In working recently in a nested VMware environment running three clusters and NSX, I ran into a jumbo frames issue with VXLAN connectivity across the clusters. I was simulating different WAN/subnet environments using an Untangle appliance as a router in the “remote” cluster site. It was interesting however, I was able to narrow down the problem was with the Untangle virtual router appliance configuration. Let’s take a look at troubleshooting NSX VXLAN jumbo frames in nested lab and the issue I ran into.
Troubleshooting NSX VXLAN jumbo frames in nested lab
A little bit of troubleshooting background I ran before diving into the Untangle appliance. Before looking into further testing, I made sure that at least at a vCenter level, everything was happy in the “installation” page which shows current status of the manager as well as controller VMs.

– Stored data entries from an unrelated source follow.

Relaxed structures from a DFT study of the aqueous cleavage of the Ge-O bond of GeF3-OSiH3 (a cluster model of SiGe's oxide) by water; 3 further explicit waters

They can include metastable forms and fragments. Learned potentials proposed many of the starting structures.

The reactants' complex (3 F, 1 Ge, 11 H, 5 O and 1 Si atoms, singlet), relaxed in B3LYP-D4 in a continuum of water:
21
pbc="F F F"
F 2.376 0.455 -1.28
Ge 1.488 1.7 -0.471
F 2.119 1.799 1.132
F 1.927 3.179 -1.257
O -0.203 1.427 -0.437
Si -1.573 1.51 -1.402
O -0.717 -0.143 2.2
O 0.607 -2.151 -0.835
O 1.647 -1.439 1.601
O -1.887 -1.607 0.184
H -1.545 2.786 -2.15
H -1.572 0.366 -2.336
H -2.72 1.461 -0.476
H -1.22 -0.662 1.524
H -0.623 0.733 1.794
H 1.088 -1.89 -0.01
H 0.875 -1.493 -1.495
H 0.862 -0.913 1.896
H 2.389 -0.816 1.611
H -1.037 -1.856 -0.258
H -2.281 -2.446 0.466

The products' complex (3 F, 1 Ge, 11 H, 5 O and 1 Si atoms, singlet), relaxed in B3LYP-D4 in a continuum of water:
21
pbc="F F F"
F 3.056 0.686 1.306
Ge 1.999 -0.686 0.709
F 0.995 -2.11 0.127
F 3.255 -1.839 1.203
O -1.4 0.79 0.481
Si -2.383 1.992 1.082
O -0.873 -2.255 -1.836
O 2.021 -0.048 -0.98
O 0.674 -0.258 1.85
O -0.422 0.251 -1.838
H -3.224 1.466 2.185
H -1.574 3.129 1.583
H -3.23 2.421 -0.052
H 2.572 0.752 -1.034
H -0.567 -2.743 -2.617
H -0.685 0.396 1.053
H -0.192 -2.407 -1.143
H 0.967 0.45 2.448
H -0.674 -0.744 -1.956
H -0.88 0.537 -0.971
H 0.564 0.219 -1.598

An intermediate (3 F, 1 Ge, 11 H, 5 O and 1 Si atoms, singlet), relaxed in B3LYP-D4 in a continuum of water:
21
pbc="F F F"
F -0.507 -1.249 2.577
Ge 0.505 -0.074 1.64
F 2.046 -0.676 2.365
F 0.328 1.19 2.931
O 0.588 -1.089 0.144
Si -0.008 -2.582 -0.188
O 1.528 1.302 0.651
O -1.559 0.726 -1.701
O 1.064 1.554 -1.849
O -1.21 0.726 0.924
H 0.526 -3.614 0.738
H -1.492 -2.61 -0.123
H 0.414 -2.919 -1.571
H 1.467 2.187 1.049
H 1.349 1.394 -0.36
H -1.807 -0.139 -2.066
H -2.234 1.345 -2.025
H 0.138 1.23 -1.947
H 1.61 0.945 -2.372
H -1.345 0.73 -0.072
H -1.402 1.62 1.254

An intermediate (3 F, 1 Ge, 11 H, 5 O and 1 Si atoms, singlet), relaxed in B3LYP-D4 in a continuum of water:
21
pbc="F F F"
F -3.148 -0.369 1.107
Ge -1.488 -0.23 0.506
F -1.394 1.416 1.272
F -1.583 -1.937 -0.068
O -1.17 0.391 -1.133
Si -1.06 1.961 -1.683
O -0.03 -0.73 1.53
O 0.829 -1.413 -2.159
O 1.323 1.104 2.712
O 1.618 -2.145 0.314
H 0.104 2.652 -1.082
H -2.303 2.709 -1.384
H -0.874 1.854 -3.148
H 0.663 -1.384 1.049
H 0.492 0.027 1.988
H 0.117 -0.78 -1.928
H 1.479 -0.891 -2.654
H 2.263 0.861 2.753
H 1.302 1.941 2.22
H 1.464 -3.098 0.422
H 1.396 -1.939 -0.637

An intermediate (3 F, 1 Ge, 11 H, 5 O and 1 Si atoms, singlet), relaxed in B3LYP-D4 in a continuum of water:
21
pbc="F F F"
F -0.16 -1.821 2.379
Ge -0.797 -1.413 0.732
F 0.301 -2.642 -0.044
F -2.132 -2.628 0.82
O 0.825 -0.225 0.436
Si 2.336 -0.708 -0.163
O 0.352 2.338 0.415
O -1.754 0.034 1.255
O -1.371 -0.955 -1.113
O -1.083 1.492 -1.813
H 3.158 0.522 -0.119
H 2.895 -1.743 0.725
H 2.208 -1.185 -1.554
H -1.645 0.17 2.208
H -0.133 2.691 1.179
H 0.641 0.769 0.497
H 1.133 2.907 0.311
H -0.945 -1.506 -1.792
H -1.262 0.028 -1.398
H -0.628 1.933 -1.06
H -1.938 1.942 -1.9

An intermediate (3 F, 1 Ge, 11 H, 5 O and 1 Si atoms, singlet), relaxed in B3LYP-D4 in a continuum of water:
21
pbc="F F F"
F 0.443 -0.968 2.063
Ge 0.375 -0.558 0.285
F 1.818 -1.634 -0.017
F 0.42 0.023 -1.43
O 1.938 0.786 0.659
Si 3.607 0.482 0.522
O -2.657 1.364 -0.705
O -0.715 0.925 0.694
O -0.901 -1.812 -0.11
O -2.956 -0.991 -1.607
H 3.925 0.099 -0.866
H 4.248 1.771 0.866
H 3.981 -0.565 1.489
H -0.979 0.914 1.629
H -2.416 1.974 -1.424
H 1.63 1.692 0.833
H -2.861 0.442 -1.13
H -1.137 -2.325 0.678
H -3.778 -1.418 -1.319
H -1.756 1.193 -0.06
H -2.229 -1.392 -1.051

An intermediate (3 F, 1 Ge, 11 H, 5 O and 1 Si atoms, singlet), relaxed in B3LYP-D4 in a continuum of water:
21
pbc="F F F"
F 0.339 2.505 1.501
Ge -0.657 1.054 0.985
F -1.841 1.47 2.239
F -1.744 -0.346 0.512
O 0.662 -0.081 1.412
Si 1.996 0.185 2.376
O -0.304 -0.184 -2.444
O 1.206 -1.572 -0.925
O -0.796 1.689 -0.696
O -2.574 -1.251 -1.917
H 2.98 1.061 1.699
H 2.598 -1.15 2.596
H 1.598 0.778 3.673
H 0.361 -0.76 -1.901
H -1.202 -0.678 -2.378
H 2.157 -1.488 -1.095
H 1.054 -1.134 -0.056
H -0.308 2.525 -0.788
H -0.45 0.635 -1.865
H -2.455 -1.036 -0.967
H -2.622 -2.22 -1.962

Moving onto actually pinging the vmkernel nics that are setup for VXLAN traffic. The process to check via ping the response between VXLAN vmnics can be achieved using the following command:
ping ++netstack=vxlan -d -s 1572 -I vmk1 <vmkernel IP address>
As you can see above, pinging the VXLAN vmkernel IP address with a jumbo frame yields no ping response. However, in using a regular sized packet, we receive a ping response as you can see below.
So, we know there is a problem with jumbo frames somewhere in the chain. I have been using Untangle virtual routers in lab environments lately, as they do everything I need them to do and they are basically point and click to setup so it makes it easy for a lab environment. However, after checking MTUs on vSwitches, etc, I started to suspect that something was going on with the router not passing jumbo frames through even though it was set to pass them as you can see below.
One thing I noticed with the Untangle virtual appliances that you can deploy with the OVA downloaded from Untangle is the network adapter type is set to Flexible. I found a post of a similar nature concerning jumbo frames not being passed in certain NIC configurations. What is ironic though the fix for me was to change from Flexible to E1000. The E1000e wasn’t an option for me even after upgrading the machine hardware to version 11 most likely do to the operating system type. The author in the link above noted that he had issues with the E1000 as opposed to the E1000e. So far for me though it has worked.
As you can see below, pings to the vmkernel nic with the large packet can return successfully.
Your mileage may vary depending on how you are setting up your lab with NSX. However, in troubleshooting NSX VXLAN jumbo frames in nested lab for me turned out to be the type of network adapter that is being used on the Untangle appliance.